RESULTS AND DISCUSSION
The residual stresses obtained at 180° are shown in Figure 3. Two sets of results are shown, one from the application of conventional DHD method and a second from the incremental technique. In both cases only the hoop and axial stresses are shown. The axial-hoop shear stresses were relatively low (less than 50MPa) compared to the principal stresses and have been omitted for clarity. Due to the depth resolution, the incremental DHD technique did not measure the first few millimetres through the weld from either side of the weld surface.
The conventional method initially measured tensile near surface residual stresses, but at greater depths the measured residual stresses remained relatively low. In contrast, the incremental technique revealed increasingly more tensile stresses in the hoop direction with increasing depth. These results are similar to those shown by Mahmoudi et al [6] for measurement of residual stresses in a quenched cylinder. Their results are reproduced in Figure 4 and illustrated that the significant plastic relaxation of the residual stresses took place during trepanning. In contrast, the incremental method was shown to provide results in the quenched cylinder that agreed well with neutron diffraction results.

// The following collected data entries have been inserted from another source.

Relaxed structures: AuAgTe4

In AuAgTe4, every Ag atom was replaced by Li or Na. Each began in the structure of AuAgTe4, and the atoms and the lattice relaxed within its symmetry.

AuAgTe4 (P2/c), relaxed in PBE+D3 (CP2K):
{"group": "P2/c", "cell": {"a": 8.977, "b": 4.427, "c": 10.187, "beta": 124.16}, "sites": [["Ag", "2f", 0.5, 0.4774, 0.75], ["Au", "2a", 0, 0, 0], ["Te", "4g", 0.1897, 0.4233, 0.9499], ["Te", "4g", 0.3008, 0.0174, 0.7992]]}

AuLiTe4 (P2/c), relaxed in r2SCAN (VASP):
{"group": "P2/c", "cell": {"a": 9.023, "b": 4.644, "c": 10.159, "beta": 122.54}, "sites": [["Au", "2a", 0, 0, 0], ["Li", "2f", 0.5, 0.4674, 0.75], ["Te", "4g", 0.1956, 0.3806, 0.9571], ["Te", "4g", 0.2892, 0.0413, 0.7872]]}

AuLiTe4 (P2/c), relaxed in PBE (GPAW):
{"group": "P2/c", "cell": {"a": 9.076, "b": 4.615, "c": 10.145, "beta": 122.47}, "sites": [["Au", "2a", 0, 0, 0], ["Li", "2f", 0.5, 0.4657, 0.75], ["Te", "4g", 0.1959, 0.3881, 0.9567], ["Te", "4g", 0.2912, 0.0376, 0.7884]]}

AuLiTe4 (P2/c), relaxed in PBE+D3 (CP2K):
{"group": "P2/c", "cell": {"a": 8.985, "b": 4.467, "c": 10.067, "beta": 123.1}, "sites": [["Au", "2a", 0, 0, 0], ["Li", "2f", 0.5, 0.4522, 0.75], ["Te", "4g", 0.1949, 0.4148, 0.9558], ["Te", "4g", 0.2969, 0.0296, 0.795]]}

AuNaTe4 (P2/c), relaxed in r2SCAN (VASP):
{"group": "P2/c", "cell": {"a": 9.393, "b": 4.777, "c": 10.259, "beta": 119.25}, "sites": [["Au", "2a", 0, 0, 0], ["Na", "2f", 0.5, 0.4986, 0.75], ["Te", "4g", 0.1836, 0.3585, 0.9444], ["Te", "4g", 0.2655, 0.0278, 0.769]]}

AuNaTe4 (P2/c), relaxed in PBE (GPAW):
{"group": "P2/c", "cell": {"a": 9.601, "b": 4.771, "c": 10.249, "beta": 119.79}, "sites": [["Au", "2a", 0, 0, 0], ["Na", "2f", 0.5, 0.4778, 0.75], ["Te", "4g", 0.1826, 0.3611, 0.9456], ["Te", "4g", 0.2643, 0.0199, 0.7728]]}

AuLiTe4 (P2/c), held on the lattice of AuAgTe4, relaxed in r2SCAN (VASP):
{"group": "P2/c", "cell": {"a": 9.006, "b": 4.601, "c": 10.246, "beta": 123.96}, "sites": [["Au", "2a", 0, 0, 0], ["Li", "2f", 0.5, 0.4542, 0.75], ["Te", "4g", 0.1959, 0.3828, 0.9581], ["Te", "4g", 0.2922, 0.0389, 0.793]]}

AuLiTe4 (P2/c), held on the lattice of AuAgTe4, relaxed in PBE (GPAW):
{"group": "P2/c", "cell": {"a": 9.065, "b": 4.562, "c": 10.253, "beta": 124.01}, "sites": [["Au", "2a", 0, 0, 0], ["Li", "2f", 0.5, 0.4578, 0.75], ["Te", "4g", 0.1958, 0.3909, 0.9571], ["Te", "4g", 0.2947, 0.036, 0.7944]]}

AuLiTe4 (P2/c), held on the lattice of AuAgTe4, relaxed in PBE+D3 (CP2K):
{"group": "P2/c", "cell": {"a": 8.98, "b": 4.428, "c": 10.188, "beta": 124.15}, "sites": [["Au", "2a", 0, 0, 0], ["Li", "2f", 0.5, 0.4532, 0.75], ["Te", "4g", 0.1947, 0.4163, 0.9556], ["Te", "4g", 0.2988, 0.0307, 0.7979]]}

There are no comparable finite element results available for the EB welded stainless steel cylinder but the results obtained from the incremental DHD measurements, shown in Figure 3, also revealed the presence of high tensile residual stresses. When the results obtained via the over-coring method are compared with incremental results (as shown in Figure 5) it is evident that similar trends were produced. The hoop and axial stresses followed the same trend, with the hoop stresses always larger than the axial stresses in the tensile stress region while the axial stresses were larger than the hoop stresses in the compressive region.

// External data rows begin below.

Relaxed crystal structures

GeH4 (P212121), relaxed in r2SCAN+rVV10:
{"group": "P2_12_12_1", "cell": {"a": 4.509, "b": 7.154, "c": 7.959}, "sites": [["Ge", "4a", 0.152, 0.0098, 0.3519], ["H", "4a", 0.0347, 0.5496, 0.3036], ["H", "4a", 0.0446, 0.4257, 0.0122], ["H", "4a", 0.102, 0.1267, 0.8071], ["H", "4a", 0.213, 0.8084, 0.9152]]}

GeH4 (I4/mmm), relaxed in r2SCAN+rVV10:
{"group": "I4/mmm", "cell": {"a": 3.511, "c": 7.302}, "sites": [["Ge", "2a", 0, 0, 0], ["H", "4c", 0, 0.5, 0], ["H", "4e", 0, 0, 0.211]]}

GeH4 (I213), relaxed in r2SCAN+rVV10:
{"group": "I2_13", "cell": {"a": 7.187}, "sites": [["Ge", "8a", 0.1026, 0.1026, 0.1026], ["H", "8a", 0.9789, 0.9789, 0.9789], ["H", "24c", 0.739, 0.0011, 0.1982]]}

GeH4 (I41/amd), relaxed in r2SCAN+rVV10:
{"group": "I4_1/amd", "origin": 2, "cell": {"a": 4.878, "c": 7.179}, "sites": [["Ge", "4a", 0, 0.75, 0.125], ["H", "16f", 0.4227, 0, 0]]}

GeH4 (C2/c), relaxed in r2SCAN+rVV10:
{"group": "C2/c", "cell": {"a": 6.656, "b": 7.161, "c": 8.62, "beta": 117.98}, "sites": [["Ge", "8f", 0.1142, 0.9087, 0.9233], ["H", "8f", 0.3064, 0.0506, 0.9554], ["H", "8f", 0.8742, 0.2635, 0.8063], ["H", "8f", 0.8057, 0.2666, 0.7088], ["H", "8f", 0.0177, 0.5445, 0.7151]]}

GeH4 (R3), relaxed in r2SCAN+rVV10:
{"group": "R3", "cell": {"a": 10.204, "c": 6.215}, "sites": [["Ge", "3a", 0, 0, 0.294], ["Ge", "9b", 0.9002, 0.2984, 0.6116], ["H", "3a", 0, 0, 0.542], ["H", "9b", 0.8201, 0.1354, 0.6995], ["H", "9b", 0.1053, 0.9471, 0.8543], ["H", "9b", 0.0663, 0.9111, 0.7519], ["H", "9b", 0.9888, 0.6999, 0.0644], ["H", "9b", 0.9527, 0.7421, 0.0209]]}

GeH4 (I41), relaxed in r2SCAN+rVV10:
{"group": "I4_1", "cell": {"a": 7.094, "c": 7.591}, "sites": [["Ge", "8b", 0.1041, 0.8495, 0.103], ["H", "8b", 0.973, 0.7199, 0.995], ["H", "8b", 0.963, 0.0368, 0.5482], ["H", "8b", 0.658, 0.7438, 0.1444], ["H", "8b", 0.604, 0.8217, 0.1029]]}

GeH4 (R-3m), relaxed in r2SCAN+rVV10:
{"group": "R-3m", "cell": {"a": 5.027, "c": 12.438}, "sites": [["Ge", "6c", 0, 0, 0.2491], ["H", "6c", 0, 0, 0.4702], ["H", "9d", 0.5, 0, 0.5], ["H", "9e", 0.5, 0, 0]]}

GeH4 (P42/mcm), relaxed in r2SCAN+rVV10:
{"group": "P4_2/mcm", "cell": {"a": 3.655, "c": 5.586}, "sites": [["Ge", "2b", 0, 0, 0.25], ["H", "4e", 0, 0.5, 0.25], ["H", "4i", 0.4285, 0.4285, 0]]}

Relaxed structures: Si2CGe

In Si2CGe, every Si atom was replaced by Sn or Pb. Each began in the structure of Si2CGe, and the atoms and the lattice relaxed within its symmetry.

Si2CGe (R3m), relaxed in PBE (GPAW):
{"group": "R3m", "cell": {"a": 3.461, "c": 17.945}, "sites": [["C", "3a", 0, 0, 0.2492], ["Ge", "3a", 0, 0, 0.7461], ["Si", "3a", 0, 0, 0.1423], ["Si", "3a", 0, 0, 0.6124]]}

Relaxed structures: InGa2AlO6

In InGa2AlO6, every O atom was replaced by S or Se. Each began in the structure of InGa2AlO6, and the atoms and the lattice relaxed within its symmetry.

InGa2AlS6 (R3), relaxed in LDA (VASP):
{"group": "R3", "cell": {"a": 6.167, "c": 16.634}, "sites": [["Al", "3a", 0, 0, 0.8466], ["Ga", "3a", 0, 0, 0.1497], ["Ga", "3a", 0, 0, 0.3573], ["In", "3a", 0, 0, 0.6382], ["S", "9b", 0.0285, 0.359, 0.42], ["S", "9b", 0.0536, 0.6964, 0.916]]}

InGa2AlSe6 (R3), relaxed in LDA (VASP):
{"group": "R3", "cell": {"a": 6.515, "c": 17.575}, "sites": [["Al", "3a", 0, 0, 0.8465], ["Ga", "3a", 0, 0, 0.1507], ["Ga", "3a", 0, 0, 0.3581], ["In", "3a", 0, 0, 0.6384], ["Se", "9b", 0.0287, 0.3615, 0.4192], ["Se", "9b", 0.0529, 0.695, 0.9162]]}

Although not shown here there was also an intermediate step in the over-coring method that was able to provide additional data. The results from these are being examined in further work but clearly show that relaxation of residual stresses in multiple steps provides supplementary information about the state of the residual stresses on the periphery of the over-core.

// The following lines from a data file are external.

Relaxed structures: Cd2Hg2SeTe3

In Cd2Hg2SeTe3, every Hg atom was replaced by Mg or Zn. Each began in the structure of Cd2Hg2SeTe3, and the atoms and the lattice relaxed within its symmetry.

Cd2Hg2SeTe3 (Pmm2), relaxed in r2SCAN (our DFT code):
{"group": "Pmm2", "cell": {"a": 4.58, "b": 9.158, "c": 6.433}, "sites": [["Cd", "1a", 0, 0, 0.9719], ["Cd", "1b", 0, 0.5, 0.0108], ["Hg", "2h", 0.5, 0.241, 0.5074], ["Se", "1c", 0.5, 0, 0.7522], ["Te", "1d", 0.5, 0.5, 0.7527], ["Te", "2g", 0, 0.2417, 0.2487]]}

Cd2Hg2SeTe3 (Pmm2), relaxed in PBEsol (our DFT code):
{"group": "Pmm2", "cell": {"a": 4.53, "b": 9.075, "c": 6.382}, "sites": [["Cd", "1a", 0, 0, 0.9727], ["Cd", "1b", 0, 0.5, 0.0108], ["Hg", "2h", 0.5, 0.2409, 0.508], ["Se", "1c", 0.5, 0, 0.7516], ["Te", "1d", 0.5, 0.5, 0.7522], ["Te", "2g", 0, 0.2419, 0.2484]]}

Cd2Hg2SeTe3 (Pmm2), relaxed in LDA (CP2K):
{"group": "Pmm2", "cell": {"a": 4.503, "b": 9.018, "c": 6.341}, "sites": [["Cd", "1a", 0, 0, 0.9729], ["Cd", "1b", 0, 0.5, 0.0101], ["Hg", "2h", 0.5, 0.2397, 0.5086], ["Se", "1c", 0.5, 0, 0.7518], ["Te", "1d", 0.5, 0.5, 0.7511], ["Te", "2g", 0, 0.2419, 0.2484]]}

Cd2Mg2SeTe3 (Pmm2), relaxed in r2SCAN (our DFT code):
{"group": "Pmm2", "cell": {"a": 4.535, "b": 9.077, "c": 6.343}, "sites": [["Cd", "1a", 0, 0, 0.9761], ["Cd", "1b", 0, 0.5, 0.0068], ["Mg", "2h", 0.5, 0.2349, 0.5113], ["Se", "1c", 0.5, 0, 0.7425], ["Te", "1d", 0.5, 0.5, 0.7403], ["Te", "2g", 0, 0.2424, 0.2558]]}

Cd2Mg2SeTe3 (Pmm2), relaxed in PBEsol (our DFT code):
{"group": "Pmm2", "cell": {"a": 4.5, "b": 9.028, "c": 6.295}, "sites": [["Cd", "1a", 0, 0, 0.9769], ["Cd", "1b", 0, 0.5, 0.0062], ["Mg", "2h", 0.5, 0.2347, 0.5115], ["Se", "1c", 0.5, 0, 0.7455], ["Te", "1d", 0.5, 0.5, 0.7414], ["Te", "2g", 0, 0.2428, 0.2535]]}

Cd2Zn2SeTe3 (Pmm2), relaxed in r2SCAN (our DFT code):
{"group": "Pmm2", "cell": {"a": 4.402, "b": 8.759, "c": 6.26}, "sites": [["Cd", "1a", 0, 0, 0.9729], ["Cd", "1b", 0, 0.5, 0.0087], ["Se", "1c", 0.5, 0, 0.7291], ["Te", "1d", 0.5, 0.5, 0.7299], ["Te", "2g", 0, 0.2413, 0.2716], ["Zn", "2h", 0.5, 0.237, 0.5082]]}

Cd2Zn2SeTe3 (Pmm2), relaxed in PBEsol (our DFT code):
{"group": "Pmm2", "cell": {"a": 4.366, "b": 8.689, "c": 6.198}, "sites": [["Cd", "1a", 0, 0, 0.9733], ["Cd", "1b", 0, 0.5, 0.0085], ["Se", "1c", 0.5, 0, 0.7297], ["Te", "1d", 0.5, 0.5, 0.7299], ["Te", "2g", 0, 0.2414, 0.2711], ["Zn", "2h", 0.5, 0.2372, 0.5082]]}

Cd2Zn2SeTe3 (Pmm2), relaxed in LDA (CP2K):
{"group": "Pmm2", "cell": {"a": 4.335, "b": 8.63, "c": 6.158}, "sites": [["Cd", "1a", 0, 0, 0.973], ["Cd", "1b", 0, 0.5, 0.0086], ["Se", "1c", 0.5, 0, 0.7291], ["Te", "1d", 0.5, 0.5, 0.7292], ["Te", "2g", 0, 0.2413, 0.2717], ["Zn", "2h", 0.5, 0.237, 0.5083]]}
Relaxed crystal structures

Na4Ti5O12 (C2/m), relaxed in r2SCAN:
{"group": "C2/m", "cell": {"a": 28.339, "b": 2.918, "c": 6.299, "beta": 94.65}, "sites": [["Na", "4i", 0.0706, 0, 0.6656], ["Na", "4i", 0.7017, 0, 0.6022], ["Ti", "2a", 0, 0, 0], ["Ti", "4i", 0.118, 0, 0.2709], ["Ti", "4i", 0.7074, 0, 0.0992], ["O", "4i", 0.0589, 0, 0.2065], ["O", "4i", 0.5268, 0, 0.8444], ["O", "4i", 0.6238, 0, 0.4724], ["O", "4i", 0.6422, 0, 0.0748], ["O", "4i", 0.2107, 0, 0.3049], ["O", "4i", 0.2168, 0, 0.893]]}

Na4Ti5O12 (Cm), relaxed in r2SCAN:
{"group": "Cm", "cell": {"a": 26.459, "b": 2.928, "c": 6.255, "beta": 90.16}, "sites": [["Na", "2a", 0.0962, 0, 0.7709], ["Na", "2a", 0.8838, 0, 0.1547], ["Na", "2a", 0.7052, 0, 0.5448], ["Na", "2a", 0.4904, 0, 0.4644], ["Ti", "2a", -0.009, 0, -0.0358], ["Ti", "2a", 0.1059, 0, 0.2734], ["Ti", "2a", 0.8784, 0, 0.6429], ["Ti", "2a", 0.6992, 0, 0.0613], ["Ti", "2a", 0.2875, 0, 0.8501], ["O", "2a", 0.0407, 0, 0.2252], ["O", "2a", 0.9431, 0, 0.7109], ["O", "2a", 0.5277, 0, 0.8287], ["O", "2a", 0.4555, 0, 0.1021], ["O", "2a", 0.6138, 0, 0.4704], ["O", "2a", 0.3761, 0, 0.4544], ["O", "2a", 0.6261, 0, 0.0557], ["O", "2a", 0.3577, 0, 0.8678], ["O", "2a", 0.1947, 0, 0.2605], ["O", "2a", 0.79, 0, 0.6536], ["O", "2a", 0.2062, 0, 0.8435], ["O", "2a", 0.7737, 0, 0.0566]]}

Relaxed structures: Hf5Co4Pd

Films of Hf5Co4Pd were cut with (110) or (101) faces. Each has the bulk's composition, and bare surfaces. Indices refer to the conventional cell of the ordered crystal (P4/mmm). On the cubic axes of the simpler crystal in which Co and Pd aren't told apart, (110) is of the type {110} and (101) is of the type {510}. The in-plane lattice was held at the bulk's, and all atoms relaxed.

The (110) surface of Hf5Co4Pd (P4/mmm), 8.8 Å film, spin-polarized, relaxed in r2SCAN:
40
Lattice="16.2116 0 0 0 4.4956 0 0 0 19.6021" pbc="T T F"
Hf 6.319 2.248 6.32
Hf 9.893 2.248 6.32
Hf 0 2.248 6.43
Hf 3.193 2.248 6.424
Hf 13.018 2.248 6.424
Pd 8.106 0 6.525
Co 1.599 0 6.696
Co 4.834 0 6.682
Co 11.377 0 6.682
Co 14.612 0 6.696
Pd 8.106 2.248 8.511
Co 1.603 2.248 8.618
Co 4.865 2.248 8.605
Co 11.346 2.248 8.605
Co 14.609 2.248 8.618
Hf 0 0 8.678
Hf 3.196 0 8.679
Hf 6.37 0 8.651
Hf 9.841 0 8.651
Hf 13.016 0 8.679
Hf 0 2.248 10.924
Hf 3.196 2.248 10.923
Hf 13.016 2.248 10.923
Co 1.603 0 10.984
Co 4.865 0 10.997
Co 11.346 0 10.997
Co 14.609 0 10.984
Hf 6.37 2.248 10.951
Hf 9.841 2.248 10.951
Pd 8.106 0 11.091
Co 1.599 2.248 12.906
Co 4.834 2.248 12.92
Co 11.377 2.248 12.92
Co 14.612 2.248 12.906
Pd 8.106 2.248 13.078
Hf 0 0 13.172
Hf 3.193 0 13.178
Hf 13.018 0 13.178
Hf 6.319 0 13.282
Hf 9.893 0 13.282

The (110) surface of Hf5Co4Pd (P4/mmm), 8.8 Å film, spin-polarized, relaxed in PBEsol:
40
Lattice="16.1135 0 0 0 4.4014 0 0 0 19.6021" pbc="T T F"
Hf 0 2.201 6.474
Hf 3.12 2.201 6.457
Hf 6.229 2.201 6.468
Hf 9.885 2.201 6.468
Hf 12.993 2.201 6.457
Pd 8.057 0 6.695
Co 1.559 0 6.759
Co 4.73 0 6.761
Co 11.383 0 6.761
Co 14.555 0 6.759
Co 1.567 2.201 8.611
Co 4.697 2.201 8.576
Co 11.416 2.201 8.576
Co 14.546 2.201 8.611
Hf 0 0 8.708
Hf 3.117 0 8.699
Hf 6.232 0 8.704
Hf 9.881 0 8.704
Hf 12.997 0 8.699
Pd 8.057 2.201 8.675
Pd 8.057 0 10.927
Hf 0 2.201 10.894
Hf 3.117 2.201 10.903
Hf 6.232 2.201 10.898
Hf 9.881 2.201 10.898
Hf 12.997 2.201 10.903
Co 1.567 0 10.991
Co 4.697 0 11.026
Co 11.416 0 11.026
Co 14.546 0 10.991
Co 1.559 2.201 12.843
Co 4.73 2.201 12.841
Co 11.383 2.201 12.841
Co 14.555 2.201 12.843
Pd 8.057 2.201 12.907
Hf 0 0 13.128
Hf 3.12 0 13.145
Hf 6.229 0 13.134
Hf 9.885 0 13.134
Hf 12.993 0 13.145

The (101) surface of Hf5Co4Pd (P4/mmm), 9.2 Å film, spin-polarized, relaxed in PBEsol:
30
Lattice="16.4113 0 0 0 3.1122 0 0 0 21.5778" pbc="T T F"
Hf 9.956 0 6.62
Hf 13.037 0 7.073
Co 1.492 1.556 7.058
Co 4.287 1.556 7.434
Pd 7.902 1.556 7.64
Hf 16.087 0 7.76
Co 11.335 1.556 7.977
Hf 2.69 0 8.619
Hf 5.8 0 8.699
Co 14.066 1.556 8.895
Hf 9.096 0 9.595
Co 0.632 1.556 9.712
Hf 12.125 0 10.035
Co 4.217 1.556 10.15
Hf 15.231 0 10.789
Pd 7.025 1.556 10.789
Co 9.833 1.556 11.428
Hf 1.925 0 11.543
Co 13.418 1.556 11.866
Hf 4.955 0 11.983
Co 16.396 1.556 12.683
Hf 8.25 0 12.879
Hf 11.361 0 12.959
Co 2.715 1.556 13.6
Hf 14.374 0 13.818
Pd 6.148 1.556 13.938
Co 9.763 1.556 14.144
Hf 1.013 0 14.504
Co 12.559 1.556 14.52
Hf 4.094 0 14.958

Figure 2 Electron beam weld pipe sample: (a) Schematic drawing of the EB weld pipe showing the top view with measurement locations; (b) Photograph of sample after incremental DHD measurement at 180°; (c) Photograph of sample after over-coring DHD at 90°
Figure 3 Residual stresses obtained from the conventional DHD and incremental DHD techniques at the 180° location of the EB welded stainless steel pipe
Figure 4. Measured residual stresses using conventional and modified DHD method and comparison with finite element predictions for quenching in a stainless steel cylinder
Figure 5 Comparison of the residual stresses obtained from the incremental and over-coring DHD methods
CONLUDING REMARKS
Several DHD techniques were carried out on a 304 stainless steel electron beam (EB) weld pipe. Two of the techniques, incremental and over-coring showed good repeatability, with a general trend of compressive residual stress near the outer diameter surface and increasing to high tensile residual stress within at mid-thickness of the cylinder wall. The conventional DHD method was not able to measure the residual stress because of plastic relaxation as found in earlier work [6]. The maximum tensile stress of 296 MPa was obtained by incremental DHD technique at a depth of 24mm from the outside diameter, while the maximum compressive stress of 177MPa was found via the over-coring method at the depth of 2.5mm. Finally, the newly developed over-coring method appears to improve significantly the depth resolution of residual stress measurement and retains the simplicity of the DHD technique compared to the incremental method.